Friday, June 29, 2012

Jim Carroll: Magic Stick, Detroit, February 21, 1998

Jim Carroll was great: sharp, funny, dark and usually late for his performances, at least the ones I saw. Man, that first one at The Pier in Raleigh, North Carolina in 1981 when he fronted The Jim Carroll Band seems like yesterday, exhilarating and permanent. He and the rest of the band had come down from New York City in a van and been pulled over by police in Virginia. "I thought they'd make me squeal like a pig," he quipped in that strange cracked voice of his, referencing the horrors of Deliverance. It's funny now, too, that tickets were only $5.00 apiece if memory serves. Woo-hoo, minimum wage had just gone up to $3.35 per hour that January!

1981 must have been the year my mind hit the open seas, as it were, because it keeps popping up as a top subject tag. That show at The Pier was The Jim Carroll Band's "First U.S. Summer Tour," so we all lucked out with that one.

And so it was again that when Jim Carroll came to Detroit as part of his 1998 Spoken Word Tour, I jumped at the opportunity to turn out one more time for the poet-singer. I'd only been living in Detroit since the summer of 1997, come to think of it. In any case, the tickets cost $12.50. 

On the night of February 21, 1998, it was cold and the street grates were spewing steam along the edges of Woodward Aveue. At some point, I found myself waiting, huddled in the Magic Stick, drink in hand, until he arrived, with three other folks in my party. 

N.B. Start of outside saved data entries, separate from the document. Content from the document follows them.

Formula, Symmetry, Method, Remark, Result
intermetallic YCoAl, "P-62m, No. 189", DFT-r2SCAN, -, Fermi-level density of states 0.62 per eV per atom
intermetallic MgTi2Pt3, "P4/mmm, No. 123", DFT-r2SCAN, -, magnitude of the Ti spin magnetic moment with spin-orbit coupling 0.57 μ_B
Tm2Mn2O7, Fd-3m, r2SCAN+U, 4f levels left out; 4f moments left out, pressure coefficient of the band gap dE_g/dP 25.8 meV/GPa; calculated volume deformation potential of the band gap aV -5.59 eV; calculated rate of change of the minimum vertical gap with the natural logarithm of volume -6.16 eV; logarithmic derivative of the magnetic moment with respect to volume 0.59; bulk modulus of elasticity 217 GPa
HgSnF6, R-3, DFT-r2SCAN, -, CBM effective mass 0.54 m_e
barium gallium silicide (Ba6GaSi2), "Immm, No. 71", DFT-r2SCAN, -, n(Ba 5p) per atom summed over filled states 6.0; Ba 5p-band center vs. EF (occupied states) -14.19 eV; n(Ga 4s) per atom summed over filled states 1.7; Ga 4s-band center vs. EF (occupied states) -5.18 eV; n(Ga 4p) per atom summed over filled states 3.2; Ga 4p-band center vs. EF (occupied states) -0.60 eV
intermetallic Ca3Pt3Zn, "Cmcm, No. 63", DFT-r2SCAN, -, ε2^inter(3 eV) 8.9; ε2^inter(5 eV) 6.0
InSn3Cl7, C2/m, r2SCAN+rVV10, -, atomic volume 27.8 Å3/atom
vanadium gallium tin carbide (V4GaSnC2), "P-6m2, No. 187", DFT-r2SCAN, -, vanadium 3d density of states at the Fermi energy per eV per vanadium atom 1.01; gallium 4s density of states at the Fermi energy per eV per gallium atom 0.021; gallium 4p density of states at the Fermi energy per eV per gallium atom 0.13; tin 5s density of states at the Fermi energy per eV per tin atom 0.066; tin 5p density of states at the Fermi energy per eV per tin atom 0.17; carbon 2p density of states at the Fermi energy per eV per carbon atom 0.067
intermetallic ScRhCuAl, "F-43m, No. 216", DFT-r2SCAN, -, volume-specific absorption cross-section σ_abs/V of a small sphere in H₂O (400–700 nm) 20 μm²/μm³; volume-specific absorption cross-section σ_abs/V of a small sphere in H₂O (700–1350 nm) 6.8 μm²/μm³
calcium vanadium oxide (CaV4O8), "C2/m, No. 12", r2SCAN+U, -, "hole effective mass along [100] 0.99 m_e; m*h,b 3.2 m_e; hole effective mass perpendicular to the ab plane 19 m_e"
ordered Zr0.5Ti1.5Ru, "P4/mmm, No. 123", DFT-r2SCAN, -, unscreened Drude plasma energy 3.83 eV; minimum Drude plasma frequency over polarization directions 3.07 eV; energy of the lowest plasmon mode 10.10 eV; total solar absorptance of an opaque surface 41 %; T_lum (film thickness 10 nm) 16 %; width of the hyperbolic region 0.00 eV
scandium rhodium silicide (Sc2RhSi), "Amm2, No. 38", DFT-r2SCAN, -, scandium 3d density of states at the Fermi energy per eV per scandium atom 0.62; rhodium 4d density of states at the Fermi energy per eV per rhodium atom 0.45; silicon 3p density of states at the Fermi energy per eV per silicon atom 0.56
Calculated properties

## (010) BaAg2SnSe4 surface (space group No. 23), t_film = 11.6 Å
PBE results
electron affinity: 4.2 eV

## CoZn3O4 (space group No. 6)
PBEsol results
largest spin moment on one atom: 2.216 μB

## (11-20) TlInS2-II surface, t_film = 5.8 Å
PBEsol results
surface energy: 0.5 J/m2

## (11-20) Cu2InScO4 surface (space group No. 164), t_film = 4.9 Å
HSE06 results
electron affinity: 3.2 eV

## Hf2Zr3N5 (space group No. 12), neutral N vacancy defect (v_N) (next to 6 Hf), supercell size: 30 atoms
PBE results
density of states within about 0.4 eV of the Fermi level: 0.345 states/eV per atom

## ZrNi4As2 (space group No. 136)
LDA results
density of states within about 0.4 eV of the Fermi level: 0.718 states/eV per atom

## (100) D022 VAl3 surface (space group No. 139), t_film = 3.8 Å
PBE results
mean distance to the nearest neighbour: 2.627 Å
distance between the film's outermost nuclei: 1.934 Å
shortest distance between two atoms: 2.552 Å

## LaIrGe3 (space group No. 107), Ga substitutional on Ge (Ga_Ge) (4-fold site), dopant: Ga, 16.7%
PBE results
density of states within about 0.4 eV of the Fermi level: 0.335 states/eV per atom

## In2Al5AsSb4P2 (space group No. 8)
PBEsol results
mean electron mass: 0.10 m_e

## Fe2O3 (space group No. 167), Pb substitutional on Fe (Pb_Fe), 1 out of 16
PBEsol results
density of states within about 0.4 eV of the Fermi level: 0.750 states/eV per atom
spin polarisation near the Fermi level: -52.50 %
net spin moment of the cell: 25.99 μB
largest spin moment on one atom: 3.265 μB

## wurtzite MgTe (space group P63mc), neutral O interstitial, 36-atom cell
PBE0 results
computed widest gap near the Fermi level: 3.426 eV
computed gap between filled and empty levels: 3.426 eV
measured: undoped MgTe (β, wurtzite, P63mc): band gap 3.49 eV (direct)

## (11-20) TiMoC surface (space group No. 156), t_film = 6.0 Å
PBE results
work function: 3.5 eV

## (100) PdNiGeSi surface (space group No. 31), t_film = 6.7 Å
PBE results
density of states within about 0.2 eV of the Fermi level: 0.398 states/eV per atom

## SnS2, neutral Sn-on-S antisite (Sn_S) in a sheet, supercell size: 36 atoms
AM05 results
remark: doubtful
ionization energy: 5.5 eV

## Ti2SiGe (space group No. 10), neutral Si vacancy defect (v_Si), +1.5% biaxial strain in the (001) plane of the ordered structure, 24-atom supercell
PBEsol results
mean outward shift of the defect site's first shell of neighbours: -0.014 Å
largest shift of a host atom: 0.055 Å

## (001) Sr2CuO3 surface (space group No. 71), t_film = 6.3 Å
PBE results
remark: doubtful
density of states within about 0.2 eV of the Fermi level: 0.109 states/eV per atom

## TiSnS4 (space group I-4)
LDA results
lattice constant a: 5.275 Å
lattice constant c: 10.19 Å

## rock-salt PbSe (space group Fm-3m), (110) surface, 8.8 Å film
LDA results
remark: doubtful: it includes the strain energy of another functional's geometry
surface energy: 0.4 J/m2

## CoRuSi4 (space group Pmmn)
PBE results
density: 5.415 g/cm³
mean distance to the nearest neighbour: 2.306 Å
lattice constant a: 3.793 Å
lattice constant b: 5.301 Å
lattice constant c: 8.306 Å
mean distance from Ru to its 8 nearest neighbours: 2.507 Å

## NaCrSSe (space group No. 160), neutral Na vacancy defect (v_Na), supercell size: 28 atoms
LDA+U results
remark: doubtful: the moment doesn't fit the electron count, so bands are partly filled on this k-mesh
net spin moment of the cell: 20.44 μB
largest spin moment on one atom: 3.222 μB

## In3Ga2AlN6 (space group No. 8)
PBE0@PBE results
computed band gap: 2.7 eV

## delta-WN
PBEsol results
volume: 10 Å³/atom
measured: volume 10.23 Å³/atom (diffraction)

## W2Ag (space group Fmmm), (001) surface, 6.9 Å film
r²SCAN results
work function: 5.7 eV

## (001) HfZr2CN2 surface (space group No. 71), t_film = 19.6 Å
r2SCAN+rVV10 results
work function: 2.4 eV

{"formula": "Co2NbSi", "sg": "P6_3/mmc", "xc": "PET-MAD, harmonic, on a structure that the potential relaxed and DFT didn't", "lowest optical phonon at Γ (negative if imaginary) by a learned potential [cm⁻¹]": 133, "highest phonon at Γ without the LO shift by a learned potential [cm⁻¹]": 396, "lowest phonon among the waves that double the cell (negative if imaginary) by a learned potential [cm⁻¹]": 73, "most imaginary phonon (negative, or 0 if there is none) by a learned potential [cm⁻¹]": 0, "top of the phonon spectrum by a learned potential [cm⁻¹]": 404, "mean phonon frequency by a learned potential [cm⁻¹]": 235}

PET-OMat-S (machine-learned potential) predicts that Zr4PtGa in I422 has a lowest zone-centre optic mode frequency (negative when imaginary) of 86.81 cm⁻¹.

PET-OMat-S (machine-learned potential) predicts that Ag3MnF7 in Cm, #8 has a lowest zone-centre optic mode frequency (negative when imaginary) of 38.08 cm⁻¹.

PET-OMat-S+D3(BJ) (machine-learned potential) gives Cs2CuAuI6 in I4/mmm, #139 a lowest zone-centre optic mode frequency (negative when imaginary) of 17.01 cm⁻¹.

r2SCAN gives LaCu3P2 in C2/m a lowest zone-centre optic mode frequency (negative when imaginary) of 59.04 cm⁻¹.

DFT results

At the r2SCAN, with a core hole level, P3 Sn4 in #166 shows a mean E_B(Sn 3d5/2) with the core hole included of 485.27 eV and a site-to-site spread in Sn 3d5/2 binding energy (max − min) of 0.11 eV.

The Magic Stick, part of the Majestic Theatre complex built in 1915, holds about 550 people max, so any good act is worth seeing there (as is the main Majestic space, with a capacity of 1,000).

Once Jim Carroll showed up, he launched into reading and recitation, clowning and gravelly voice impressions of William S. Burroughs and others. The dude was cool and, dare I say, transcendent of time and place. 

Eventually, Jim Carroll (1949-2009) inspired me to get around to contributing to "Essays on Jim Carroll's The Basketball Diaries," for Nonfiction Classics for Students (Cengage Gale), Vol. 5,  2003. Among other things. Thank you, Jim -- you rock! 

Man, 1981, 1998, 2012 -- it's all in here somewhere, really . . .

Today's Rune: Signals.

1 comment:

Charles Gramlich said...

Sounds like I need to hit up You tube for some visuals on this dude. I don't know anything about him.